Regulatory monitoring networks are often too sparse to support community-scale PM2.5 exposure assessment while emerging low-cost sensors have the potential to fill in the gaps. To date, limited studies, if any, have been conducted to utilize low-cost sensor measurements to improve PM2.5 prediction with high spatiotemporal resolutions based on statistical models. Imperial County in California is an exemplary region with sparse Air Quality System (AQS) monitors and a community-operated low-cost network entitled Identifying Violations Affecting Neighborhoods (IVAN). This study aims to evaluate the contribution of IVAN measurements to the quality of PM2.5 prediction. We adopted the Random Forest algorithm to estimate daily PM2.5 concentrations at a 1-km spatial resolution using three different PM2.5 datasets (AQS-only, IVAN-only, and AQS/IVAN combined).
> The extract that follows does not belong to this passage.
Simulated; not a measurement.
{"formula": "CaRhPtGe2", "space_group": "I-4m2", "property": "Bader charges", "method": {"name": "r²SCAN, with Bader's analysis of the density", "program": "our DFT code", "known_error": "In our tests on over 100 crystals, our DFT code's and VASP's mean charges of an element differed by 0.01 e in the median, and by about 0.3 e at most, in perchlorates, where our DFT code's match a calculation with all the electrons."}, "notes": ["A Bader charge is not an oxidation state: in a salt it's usually smaller, and in an alloy it also counts how the atoms share the space.", "Our own script averages the atoms' charges, and gives any maximum of the density on a bond between two like atoms of a non-metal or metalloid to those atoms.", "Electrons between the atoms, as in an electride, count as an atom's unless the density has a maximum there.", "The values leave out spin–orbit coupling."], "values": {"mean_charges_e": {"Ca": 1.43, "Rh": -0.5, "Pt": -0.95, "Ge": 0.01}, "mean_basin_volumes_Å3": {"Ca": 13.4, "Rh": 19.2, "Pt": 22.3, "Ge": 17.8}}, "structure": {"cell": {"a": 4.142, "c": 10.557}, "sites": [["Ca", "2a", 0, 0, 0], ["Rh", "2c", 0, 0.5, 0.25], ["Pt", "2d", 0, 0.5, 0.75], ["Ge", "4e", 0, 0, 0.379]], "relaxed_in": "r²SCAN", "starting_structure": "a calculated one from the Alexandria database"}, "ground_state": {"method": "r²SCAN", "program": "our DFT code", "energy_above_hull_meV_per_atom": 36, "magnetic_order": "none"}, "run_times": {"this_property": ["Our DFT code, r²SCAN single point with Bader charges (5 atoms, 972 k-points): 20 s on 4 vCPUs (AMD EPYC)."]}}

The results show that the integration of low-cost sensor measurements is an effective way to significantly improve the quality of PM2.5 prediction with an increase of cross-validation (CV) R2 by ~0.2. The IVAN measurements also contributed to the increased importance of emission source-related covariates and more reasonable spatial patterns of PM2.5. The remaining uncertainty in the calibrated IVAN measurements could still cause apparent outliers in the prediction model, highlighting the need for more effective calibration or integration methods to relieve its negative impact. •Ground-level PM2.5 was assessed with low-cost, regulatory, and satellite data.•Low-cost sensor measurements contributed to improved modeling performance.•Reasonable PM2.5 spatial details were revealed due to abundant low-cost data.•Remaining uncertainty in calibrated low-cost data still affected modeling precision.